The coming revolution of AI and Robots taking over jobs from humans have people from all walks of life on edge and in a alarmist mood.
Recently, Microsoft co-Founder and Billionaire Philanthropist, Bill Gates said in a recent interview that Robot who replace humans at work, should pay taxes. Or rather the companies who employ those robots should pay this “Robot Tax”. Here is the link to the said interview…
This coming from an average Joe politician is understandable, given their tendency to say stuff to appease the populace. However, this coming from a celebrated ex-technologist and highly successful business person is odd.
There are multiple issues with this “Robot Tax” proposal…
How would you define a robot? Is it something which looks like a human. Or are you going to include any robotic machine which automates a certain task, no matter what it looks like. What about a robot which doesn’t have a shape? Like an algorithm which lives and runs in the cloud and automates knowledge related jobs? For example, Goldman Sachs recently replaced majority of their traders with a algorithm and a small software team. Should these companies be paying taxes on behalf of all those replaced traders?

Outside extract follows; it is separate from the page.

"Nb", "Nb", "Nb", "Nb"], "cartesian_positions_angstrom": [[-2.177, 6.775, -18.268], [2.321, 6.774, -18.271], [0.075, 4.524, -18.252], [0.072, 9.026, -18.214], [2.316, 4.534, -16.496], [-2.139, 4.531, -16.497], [0.081, 6.754, -16.481], [0.078, 2.311, -16.483], [-2.174, 6.784, -15.194], [0.084, 9.034, -15.182], [2.327, 6.783, -15.187], [0.084, 4.53, -14.677], [-2.264, 3.106, -12.423], [-2.263, 5.878, -12.46], [-0.022, 6.767, -10.98], [0.003, 2.245, -10.987], [0.047, 4.504, -9.287], [-0.049, 9.009, -9.262], [2.241, 4.501, -7.772], [-2.247, 4.5, -7.829], [-2.25, 6.751, -6.324], [2.25, 6.751, -6.324], [0.0, 6.751, -4.631], [0.0, 2.25, -4.631], [0.0, 0.0, -2.94], [0.0, 4.501, -2.94], [2.25, 4.501, -1.47], [-2.25, 4.501, -1.47], [-2.25, 6.751, 0.0], [2.25, 6.751, 0.0], [0.0, 6.751, 1.693], [0.0, 2.25, 1.693], [0.0, 0.0, 3.384], [0.0, 4.501, 3.384], [2.25, 4.501, 4.854], [-2.25, 4.501, 4.854], [-2.25, 6.751, 6.324], [2.25, 6.751, 6.324], [0.001, 6.403, 8.056], [-0.002, 2.565, 8.066], [4.495, 4.483, 8.817], [-0.001, 4.43, 10.515], [2.25, 6.673, 11.47], [-2.278, 6.662, 11.469], [-0.02, 8.909, 11.552], [-0.015, 6.62, 12.809], [-2.223, 4.413, 12.819], [2.182, 4.412, 12.805], [-0.015, 2.184, 12.848], [-2.259, 6.654, 14.557], [-0.012, 8.902, 14.528], [-0.012, 4.4, 14.581], [2.235, 6.652, 14.555], [2.247, 4.4, 16.218], [-0.005, 6.656, 16.213], [-0.005, 2.144, 16.222], [-2.257, 4.4, 16.219], [0.013, 4.402, 17.969], [-2.236, 6.652, 17.965], [2.262, 6.652, 17.964], [0.013, 8.903, 17.962], [-2.215, 4.409, 19.679], [0.036, 2.158, 19.687], [0.036, 6.66, 19.687], [2.286, 4.409, 19.686], [0.048, 8.918, 21.434], [2.302, 6.663, 21.433], [-2.199, 6.671, 21.432], [0.056, 4.416, 21.435]]}, "structure_relaxed_in_r2scan": {"lattice_angstrom": [[4.5, 4.501, 0.0], [-4.5, 4.501, 0.0], [-2.216, -0.097, 41.238]], "species": ["Nb", "Nb", "Nb", "Nb", "Nb", "Nb", "Nb", "Nb", "Se", "Se", "Se", "Te", "Cd", "Cd", "Te", "Te", "Cd", "Cd",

For how long?
Would you consider an ATM machine a robot? Because it obviously replaces a Bank teller?
And once you give this tax to the politicians, where are they going to stop? Are they going to tax every email sent because that leads to less need for mailmen?
So you see, this is a slippery slope. There is a need for a public discourse on how we are going to best handle the coming AI and Robotic revolution. However, imposing “Robot Tax” is not it.